Just because something is simple doesn’t mean that it’s easy to do. Take, for example, one line from a psalm: “Be still, and know that I am God.” (Psalm 46:10)

This song is filled with remembering all that God has done and is capable of doing, and basically tells us to trust God and to relax. Too much of human life is charged with a kind of desperate energy. We think, if I don’t do this everything is going to fall apart, as if all depends on us. “Be still” implies an invitation and command to stop trying so hard, to stop struggling to make things happen. Or as the wisdom from the East would put it, “Don’t push the river!” (It flows quite well on it’s own.) As long as we are wrestling with what life throws at us, it’s very difficult for God to get our complete attention. And it’s a call not only to cease our ceaseless busyness, but to still all the noise within.

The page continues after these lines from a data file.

# Machine-learning estimates

Within ML-r2SCAN, LaP₃N₆ [#61] is found to have a heat of formation of -1.0 eV per atom.

Sb₂₉Se₁₂Te₅₉ glass was studied in ML-r²SCAN+rVV10 (remark: a learned potential made the glass), where its Young's modulus equals 21 GPa.

Within ML-r²SCAN+rVV10, Pb₁₈S₃₀Se₂₆W₂₆ glass (remark: a learned potential made the glass) is found to have a Young's modulus of 37 GPa.

Within ML-r²SCAN+rVV10, Sr₃TeSe₂ [#164] is found to have a modulus of rigidity (G) of 28 GPa.

Within ML-r²SCAN+rVV10 with HSE06 band edges, R-3m KNdTe2(0001) on P4/nmm PbClF(001) (remark: 4f levels left out) is found to have an E_v(KNdTe₂) - E_v(PbClF) of 4.7 eV.

Al₂TeO₆ [#150] was studied in ML-r2SCAN, where its predicted VBM–CBM gap equals 3.8 eV.

Within ML-r2SCAN, H in Ti at 900 K is found to have a ΔG_seg (bulk → GB) of 0.0 eV.

Within ML-HSE06, Tl2Pt2I6BrCl3 [Cc] is found to have a predicted VBM–CBM gap of 1.6 eV.

CuMnFeO₄ [#91] was studied in ML-HSE06, where its clamped-ion dielectric permittivity ε(∞) equals 9.

The (101̄0) facet of La₂Ni₂Ag₂GeP₃ [#157] was studied in ML-r2SCAN, where its work function equals 3.7 eV.

a β-Al₀.₅In₀.₂₅Ga₁.₂₅O₃/β-Al₁.₂₅In₀.₅Ga₀.₂₅O₃ heterostructure on β-Al₀.₇₅In₀.₂₅GaO₃(001) was studied in an ML model of a dielectric-dependent hybrid+SOC (remark: this method failed a lab check), where its E_v(β-Al₀.₅In₀.₂₅Ga₁.₂₅O₃) - E_v(β-Al₁.₂₅In₀.₅Ga₀.₂₅O₃) equals 0.2 eV.

the In(101)/single-layer MoTe₂ contact was studied in ML-r²SCAN+rVV10, where its unrelaxed work of separation W_sep equals 0.4 J m⁻².

Within ML-r²SCAN+rVV10, C₈H₁₀K₄S₁₃ [#5] is found to have a heat of formation of -0.3 eV per atom.

Within ML-r²SCANh, C₁₂H₁₆N₆Zn [#133] is found to have a clamped-ion dielectric permittivity ε(∞) of 2.5.

Within ML-r2SCAN, Zr₀.₅₉Ba₀.₂₈B₀.₁₃O₁.₆₅₅ glass (remark: a learned potential made the glass) is found to have a static relative permittivity ε_r of 17.

CaYNiF7 [P21/m] was studied in ML-r²SCAN+U and HSE06, where its clamped-ion dielectric permittivity ε(∞) equals 2.3.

Estimates from a network trained on simulations for materials that may not exist:

LaV4Pd6O in Cmcm was studied in ML-DFT-r2SCAN, where its Drude plasma frequency equals 1.7 eV.

ZrTi4Ga2 in Cmmm was studied in ML-r²SCAN, from the Fermi surface, where its mean plasma energy ħω_p equals 3.0 eV.

Within ML-DFT-r2SCAN, V12PdGe3 in Pmmm is found to have a Drude plasma frequency of 2.0 eV.

Nb8Ta in P-1 was studied in ML-DFT-r2SCAN, where its Drude plasma frequency equals 6.8 eV.

Within ML-DFT-r2SCAN, NbIr5Sn2 in I4/mmm is found to have a Drude plasma frequency of 3.5 eV.

Within ML-r²SCAN+rVV10, Rb2Sr3Ca6Pt in R3m is found to have a Drude plasma frequency of 2.1 eV.

Within ML-DFT-r2SCAN, Co2Ni5Pd5 in P1 is found to have a Drude plasma frequency of 5.2 eV.

Within ML-DFT-r2SCAN, Y9In12Ga3Ir8Pd4 in R3m is found to have a Drude plasma frequency of 2.7 eV.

# Estimates from a network trained on simulations for materials that may not exist (not simulated directly)

CsZn3Cd7Sb3As6 (P21/c)
functional: ML-DFT (r2SCAN)
ion-clamped dielectric constant: 16.1

Pb₂SF₂ (#139)
functional: ML-r2SCAN and r2SCAN+rVV10
ion-clamped dielectric constant: 6.64

LiYBaSe₃ (#63)
functional: ML-DFT (r2SCAN)
high-frequency dielectric constant ε∞ (r2SCAN): 5.56

TiGeO₄ (#88)
functional: ML-DFT (r2SCAN)
ion-clamped dielectric constant: 5.45

Bi₂K₃CsO₅ (#8)
functional: ML-hybrid DFT (HSE06)
ion-clamped dielectric constant: 3.10

Sn₃Ba₂O₈ (#166)
functional: ML-HSE06, on the structure from r2SCAN+U
ion-clamped dielectric constant: 3.40

TlTmSeSI₂ (#1)
functional: ML-r2SCAN and r2SCAN+rVV10
ion-clamped dielectric constant: 5.49

Sc₂Hf₂Li₃Si₄N₁₁ (#146)
functional: ML-DFT (r2SCAN)
ion-clamped dielectric constant: 5.65

TiAcLuRaO₆ (#216)
functional: ML-PBE0
ion-clamped dielectric constant: 4.50

TiGe₁₅H₆₄ (#1)
functional: ML-DFT (r2SCAN)
high-frequency dielectric constant ε∞ (r2SCAN): 2.75

AgTl₃F₆ (#12)
functional: ML-hybrid DFT (HSE06)
ion-clamped dielectric constant: 3.15

FeV2TeO7 (P-1)
functional: ML-r2SCAN+U and HSE06
ion-clamped dielectric constant: 4.88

# ML estimates

Task: estimate the ML-HSE06 result for a Na-for-Ca substitution (Na(Ca)) in TiCaSiS5 (space group C2/c, no. 15) (remark: further charges may be stable).
Answer: acceptor ionization energy (0/−1) 0.2 eV

Q: What does ML-HSE06 + SOC give for the In0.6875Al0.1875Ga0.125P–AlGaAs (50% Al) heterointerface on GaAs(001) (remark: this method failed a lab check)?
A: The CBO (Al0.5Ga0.5As − In0.6875Al0.1875Ga0.125P) is 0.2 eV.

Task: estimate the ML-r2SCAN result for NiCoSi (space group Pnma, no. 62).
Answer: ΔE_f -0.4 eV per atom

Q: What does ML-r²SCAN+U give for Ni2TlO4 (space group Imma)?
A: The elastic shear modulus is 49 GPa.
Estimates, from a fitted model

For each compound: ML-estimated band gap [electronvolts]; ML-estimated thermal conductivity [W m⁻¹ K⁻¹]; ML-estimated bulk modulus K [GPa]; ML-estimated electronic permittivity; ML-estimated thermal expansion coefficient α [10⁻⁶/K]
CoErLa2Se6 | 0.63 0.83 70 9.5 13.3
CoAg2S2 | 0.77 1.57 74 9.5 15.0
EuCo2RbCl2O3 | 2.48 2.93 34.8 3.39 16.2
CrZnTl6Sr5O18 | 2.37 1.33 105 4.66 11.8
Mo4GaO8 | 1.14 5.9 196 5.7 6.8
Hg0.75H0.25Cl | 3.63 0.485 16.2 3.96 51.0
Cd0.9Hg0.1Te | 1.11 1.60 40.6 7.6 4.9
Bi1.7Sb0.3Te2Se | 0.24 0.82 41.4 28.3 15.7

Values estimated by a neural network for possibly hypothetical materials (not first-principles results).

When Pm3̄m ZrIr₃(110) on top of Pnma BeAl₂O₄(100) is calculated with ML-r2SCAN+rVV10 with HSE06 band edges (remark: this method failed a lab check), the electron Schottky barrier is 4.66 eV.
When RbAgPo(1 0 1) (space group C2/c) (from the bulk band edges) is calculated with ML-HSE06, the E_vac − E_VBM is 4.00 eV.
We ran ML-r2SCAN on NiTi₂NbN₅ (space group C2/m) and found that its shear modulus μ is 114 GPa.
When Yb(IO₃)₃ (space group P4̄3m) is calculated with ML-r2SCAN, the predicted bandgap energy is 0.75 eV.
When a Fm3̄m LiF(100)/P6₃mc AlN(101̄0) junction is calculated with ML-r2SCAN+rVV10 with HSE06 band edges, the barrier height for holes going from LiF to AlN is -4.55 eV.
When Li2TaNbY5 (space group Cmc21) is calculated with ML-r2SCAN+rVV10, the predicted bandgap energy is 0.00 eV.
We ran ML-r2SCAN+U on CaLaFeCuO₆ (space group P1̄) (remark: without LO-TO splitting) and found that its highest Γ-point phonon frequency is 610 1/cm.
We ran ML-r2SCAN+rVV10 on amorphous Ta40Sb33Al27 oxide (remark: a learned potential made the glass) and found that its density (d) is 6.04 g/cm^3.
When Ba2Pd(OH)6 (space group C2/m) is calculated with ML-r2SCAN, the electron effective mass m* is 2.75 m_e.
We ran ML-r2SCAN+rVV10 on LiHf₉C₄N₆(0 0 1) (space group I4/mmm) and found that its WF is 2.62 eV.
We ran ML-r2SCAN+rVV10 with HSE06 band edges on P3121 BeF2(10-10) on P-3m1 CaBe2P2(0001) and found that its barrier height for holes going from BeF₂ to CaBe₂P₂ is -6.67 eV.
We ran ML-r2SCAN on amorphous hafnium strontium zirconium aluminum oxide (Hf₀.₆₁Sr₀.₁₉Zr₀.₁₃Al₀.₀₇O₁.₇₇₅) (remark: a learned potential made the glass) and found that its static relative permittivity εr is 17.2.
When K₂TiO₃(1 1 0) (space group Cmcm) is calculated with ML-r2SCAN, the E_vac − E_VBM is 3.80 eV.
We ran ML-r2SCAN on K₄NaAg₃O₄ (space group P4̄2m) and found that its compression modulus is 35.4 GPa.
We ran ML-r2SCAN on Y₂HfAu₆ (space group C2/m) and found that its predicted bandgap energy is 0.00 eV.
When KPd₂In₃(101̄2) (space group P6/mmm) is calculated with ML-r2SCAN+rVV10, the γ_surf is 0.78 J/m2.
We ran ML-r2SCAN+rVV10, quasi-harmonic to first order on GeInTe₂ (space group R3̄m) and found that its r²SCAN orientation-averaged coefficient of linear thermal expansion at 300 K is 21.6 ×10⁻⁶ K⁻¹.
When Ge and La on each other's sites in La5Ge3 (space group P63/mcm) (charge: 0) is calculated with ML-r2SCAN, the site-exchange energy for two neighboring atoms is 3.91 eV.
We ran ML-r2SCAN+rVV10 on the (11-3) surface of BAlSe3 (space group Cc) and found that its E_vac − E_VBM is 5.86 eV.
We ran ML-r2SCAN+D3 on amorphous Ge27Si73 (remark: a learned potential made the glass) and found that its E_form is -0.45 eV per atom.
When HgZn₈Fe₃(PO₄)₈ (space group P1̄) (300 K) is calculated with ML-r2SCAN, the phonon thermal conductivity of the isotopically pure crystal is 2.29 W/m-K.
We ran ML-r2SCAN and r2SCAN+rVV10 on MoO₂F₂ (space group P2₁/c) and found that its optical dielectric constant is 3.31.
When Ca₂IrZn₃(0001) (space group P6₃/mmc) is calculated with ML-r2SCAN, the γ_surf is 0.96 J/m2.
When the Au(111)/LaInO₃(010) interface is calculated with ML-r2SCAN+rVV10 with HSE06 band edges, the electron Schottky barrier is 2.62 eV.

ML estimates for known or invented materials.

We ran ML-r2SCAN+rVV10 on a (110) slab of AgZnAuGeS4 (space group #35) and found that its surface energy is 0.42 J/m2.
When monolayer HfSe2 on Au(110) is calculated with ML-r2SCAN+rVV10, the unrelaxed work of separation is 0.74 J/m².
When HfThSe2SO (space group P1) is calculated with ML-DFT-r2SCAN, the formation energy is -2.42 eV/atom.
When vacancy-mediated osmium self-diffusion in Na3AlOs2Si2O12 (space group #142) (ion charge: 2, path: the easiest) is calculated with ML-r2SCAN on a learned potential's paths, the migration barrier is 2.98 eV.
We ran ML-r2SCAN+rVV10 on a (101) slab of SrLaCu (space group #62) and found that its surface energy is 0.68 J/m2.
We ran ML-DFT-r2SCAN on amorphous SiO2/HfO2 with an oxide layer of 75% Po and 25% B (remark: a learned potential made the glass; this method failed a lab check; the HfO2 is largely crystalline) and found that its threshold shift is -0.895 V.
When a-Al0.76Hf0.13Zr0.11O1.433N0.125 is calculated with ML-r2SCAN+rVV10 (remark: a learned potential made the glass), the Young's modulus is 160 GPa.
When S as a dilute alloying solute in face-centered cubic gold is calculated with ML-DFT-r2SCAN, the heat of solution from its element is 1.44 eV.
We ran ML-DFT-HSE06 on GaMnSbO6 (space group P42nm) and found that its electronic permittivity is 5.16.
When ML h-BN on a CoSi2 (111) electrode is calculated with ML-r2SCAN+rVV10 with HSE06 band edges (remark: this method failed a lab check), the electron barrier is 3.82 eV.
When a (11-2) slab of Mg2In2Te5 (space group #5) is calculated with an ML model of the study of adsorption in HSE06+D4 (starting from r2SCAN+rVV10's structures), the adsorption energy of O by HSE06+D4 is 0.95 eV.
When SrSnSe3 (space group R-3m) is calculated with ML-r2SCAN+rVV10, the mean electron effective mass is 0.239 m_e.
When amorphous Si55Ni45 oxynitride with 80% N is calculated with ML-r2SCAN+rVV10 (remark: a learned potential made the glass), the Young's modulus is 168 GPa.
We ran ML-DFT-r2SCAN on Rb2Zr5N3O2F9 (space group #164) and found that its static dielectric constant is 13.7.
When Rh as a dilute alloying solute in phosphorus (space group #64) is calculated with ML-r2SCAN+rVV10, the heat of solution from its element is 0.17 eV.
When O on F's site in BaSb2F12 (space group P-1) is calculated with ML-DFT-HSE06 (remark: further charges may be stable), the transition level above valence band (+1/0) is 1.59 eV.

ML-r2SCAN predicts that triclinic ZnHPO4 [P1, triclinic] has an electron polaron binding of 162 meV.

God is not demanding passivity of us. We are responsible to and for whomever and whatever constitutes our days. God asks us to adjust our perspective away from self-focus to God-focus. We can only do this when we stop and quiet ourselves.

Ironically, quieting ourselves takes work. It sounds like it would be effortless, but, the harder we try to make something happen (especially interiorly) the less likely it is to come about. Just to be open, peaceful, free of fears and aware of God’s loving presence requires that we learn to put to the side for a while the myriad concerns and curiosities that normally preoccupy us. A routine, followed daily, of simply being present in the moment helps immensely.

For a few minutes we make God the center of our attention, remembering all God’s blessings, remembering how absolutely God loves us and that God is with us here and now. We breathe in peace and breathe out any and all disturbing distractions.

It is only when we come to stillness in this way that we can know (in the biblical sense of experience) that God is truly faithful, reliable and deeply caring of all.

“Be still and know that I am God” can become our spiritual path.